By the time I reached the car with Ethan, Audrey had calmed down and apologized to her father. We discussed what happened and headed toward the airport. Not 5 minutes into the drive she started acting up again. “Do you need another time out Audrey?” asked her father as a warning. “You can’t daddy, you have no place to put me in time out” was her reply as she continued to kick and scream.
Hrmph! She actually thought that she could get away with her temper tantrum because we were driving and had no place for time out. So, Jeff asked me calmly to pull over in the Kohl’s parking lot we were passing. (Did I mention earlier that it was past bedtime and about 930 at night at this time?) Audrey was removed from her car seat and sat on the curb of the empty parking lot. Jeff returned to my car window and we engrossed ourselves in our own conversation as we watched her carefully from the corner of our eyes. She regained control after a few minutes and asked if she could please return to her seat. She wiped her tears, telling us she was all done, and said sorry for having a “tenpur tentrum.”
Although we are still dealing with the temper tantrums, she is not using the line, “But you have no where to put me in time out!”

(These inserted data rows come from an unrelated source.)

Calculated properties

With r2SCAN, we obtain for tetragonal GaZnCu2Ni (No. 107) a net magnetic moment of 0.00 μB per atom.
With r2SCAN+rVV10, we obtain for rhombohedral ordered Ga0.2Al0.8As (No. 160) a density of 4.04 g/cm³, an energy above competing phases of 3 meV/atom and a cohesive energy of 3.90 eV/atom.
Calculations on hexagonal Zr5Si3B (No. 193) with a learned potential, harmonic, on a structure that the potential relaxed and DFT didn't yield a lowest optical phonon at Γ (negative if imaginary) by a learned potential of 88 cm⁻¹, a highest phonon at Γ without the LO shift by a learned potential of 540 cm⁻¹, a lowest phonon among the waves that double the cell (negative if imaginary) by a learned potential of 81 cm⁻¹, a most imaginary phonon (negative, or 0 if there is none) by a learned potential of 0 cm⁻¹, a top of the phonon spectrum by a learned potential of 540 cm⁻¹ and a mean phonon frequency by a learned potential of 247 cm⁻¹.
Calculations on cubic PbS2 (No. 205) with r2SCAN+rVV10 yield a theoretical least direct gap of 1.32 eV.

Sn2S2SeTe (space group P1, #1), P_S (site 4 of 4), substituted fraction x = 1/8
functional: rVV10
ΔE_sub: 1.20 eV

zinc-blende SiGe(110), H-capped slab of thickness 3.9 Å
functional: optB88-vdW
E_vac − E_CBM: 2.79 eV

AgBiS2(11-20) (space group R-3m, #166), 8.3 Å thin film
functional: DFT (PBEsol)
E_vac − E_VBM: 5.21 eV

4H-Ge (space group P63/mmc), (0001) surface, 19.7 Å film, hydrogen-capped
functional: PET-OMAD-S (machine-learned potential)
surface energy referenced to the bulk and molecular H2: 0.273 J m⁻²

Al2NP (space group P3m1, #156)
functional: DFT (PBEsol)
unit cell dimension a: 3.460 Å
c lattice constant: 5.767 Å

hP12-WB2, neutral V_W, supercell size: 48 atoms
functional: r2SCAN meta-GGA
mean density of states in a window of roughly ±0.4 eV centred on E_F: 0.254 states/eV per atom

AlGa3Sb4 (space group P-43m, #215)
functional: DFT (PBE)
ΔE_f: -0.16 eV/atom

Co5O8 (space group F-43m, #216), Zn_Co (4-fold site), substituted fraction x = 1/10
functional: DFT-LDA
net spin magnetization integrated over the cell: 6.392 Bohr magnetons
largest on-site spin moment: 2.463 Bohr magnetons

Sb2Se3, neutral V_Sb (6-fold site) in a sheet, supercell size: 30 atoms
functional: DFT (PBEsol)
work function φ: 5.21 eV

CsCl-type SrCd
functional: r2SCAN meta-GGA
unit cell dimension a: 4.041 Å
mass per unit volume: 5.033 g cm⁻³
average nearest-neighbor distance: 3.500 Å
shortest interatomic distance: 3.500 Å
experiment: a = 4.011 Å (CsCl type)

Mg4GeSiO8 (space group P3m1, #156), neutral V_O (site 3 of 4), supercell size: 28 atoms
functional: r2SCAN meta-GGA
largest atomic shift in the host crystal: 0.132 Å

CsK3(110) (space group P4/mmm, #123), 11.3 Å thin film
functional: DFT (PBEsol)
work function φ: 2.29 eV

NbS₂Cl₂ in No. 12 by r²SCAN+rVV10 and r²SCAN → strongest infrared line 233 cm-1, strongest infrared line's intensity 165 km/mol, total infrared intensity 503 km/mol, highest polar longitudinal frequency 595 cm-1
Ag₃PtF₇ in No. 8 by DFT-r2SCAN → strongest infrared line 533 cm-1, strongest infrared line's intensity 278 km/mol, total infrared intensity 1683 km/mol, highest polar longitudinal frequency 588 cm-1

Simulation summary

Calculations on monoclinic titanium tin oxide Ti2SnO6 (C2/c) with DFT-r2SCAN yield a density of 5.15 g/cm³, an energy above competing phases of 20 meV/atom and a cohesive energy of 6.12 eV/atom.
Calculations on Ti7WC8 (Fm-3m) with DFT-r2SCAN yield a density of 6.31 g/cm³, an energy above competing phases of -3 meV/atom, a cohesive energy of 7.25 eV/atom and a states at Fermi level of 0.23 per eV per atom.
With r2SCAN+rVV10, we obtain for orthorhombic rubidium magnesium bismuth telluride RbMg2BiTe (Pnma) a density of 4.50 g/cm³, an energy above competing phases of 23 meV/atom and a cohesive energy of 2.70 eV/atom.
Calculations on cubic cobalt hafnium nitride CoHf2N4 (Fd-3m) with DFT-r2SCAN yield a density of 9.15 g/cm³, an energy above competing phases of 436 meV/atom, a cohesive energy of 6.05 eV/atom and a states at Fermi level of 0.09 per eV per atom.
Calculations on Mo3Ga2Ge4 (Fdd2) with r2SCAN+rVV10 yield a density of 8.85 g/cm³, a cohesive energy of 4.61 eV/atom and a states at Fermi level of 0.538 per eV per atom.
With DFT-r2SCAN, we obtain for trigonal titanium lead oxide Ti6Pb2O (P-3m1) a density of 7.97 g/cm³, an energy above competing phases of -4 meV/atom, a cohesive energy of 4.83 eV/atom and a states at Fermi level of 0.77 per eV per atom.
With DFT-r2SCAN, we obtain for cubic Fe-Ir compound FeIr3 (Pm-3m) a density of 19.05 g/cm³, an energy above competing phases of 31 meV/atom, a cohesive energy of 6.59 eV/atom and a states at Fermi level of 0.93 per eV per atom. In the lab, it shows a density of 19.3 g/cm³ (chengdeite, X-ray density).
With DFT-r2SCAN, we obtain for orthorhombic Y2SiO4S (Pbcm) a density of 4.48 g/cm³, an energy above competing phases of -8 meV/atom and a cohesive energy of 6.75 eV/atom. In experiments on Y2SiO4S (phase not stated), the density is 4.513 g/cm³ (from X-ray cell).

Teaching your child self control tips:
- Younger children often respond better to distraction, providing them with age appropriate stimulation.
- Once your child has reached the age of 18-24 months then the process of time out becomes more meaningful. The goal of time out is to remove the child from the situation and give them a chance to calm down and refocus.
- During a temper tantrum try to stay calm and use a firm, matter-of-fact voice. Get down on your child’s level and explain that their behavior ABC is unacceptable and the consequence is XYZ.
- Stick to your consequences and do not give in.
- Model self control and problem solving skills for your children, and if you slip up, acknowledge your own inappropriate behavior and your consequences.
How do you handle discipline and/or temper tantrums in public?
What antics have your children challenged you with?
The reasons that the parking lot time out works for us with Audrey are:
1.) Audrey is not a runner. She does not take off from us in anger, fun, or randomly.
2.) Audrey seems to be able to reason things out quite a bit and can relate things once she calms down.
One thing that I remind myself is that bad behavior is often a result of hunger, fatigue, over stimulation or under stimulation. If I try to avoid those circumstances then we might have a better time. And as my mom used to say to me, “My job as your mother is to teach you how to work in society, follow the rules, and to be a good friend.”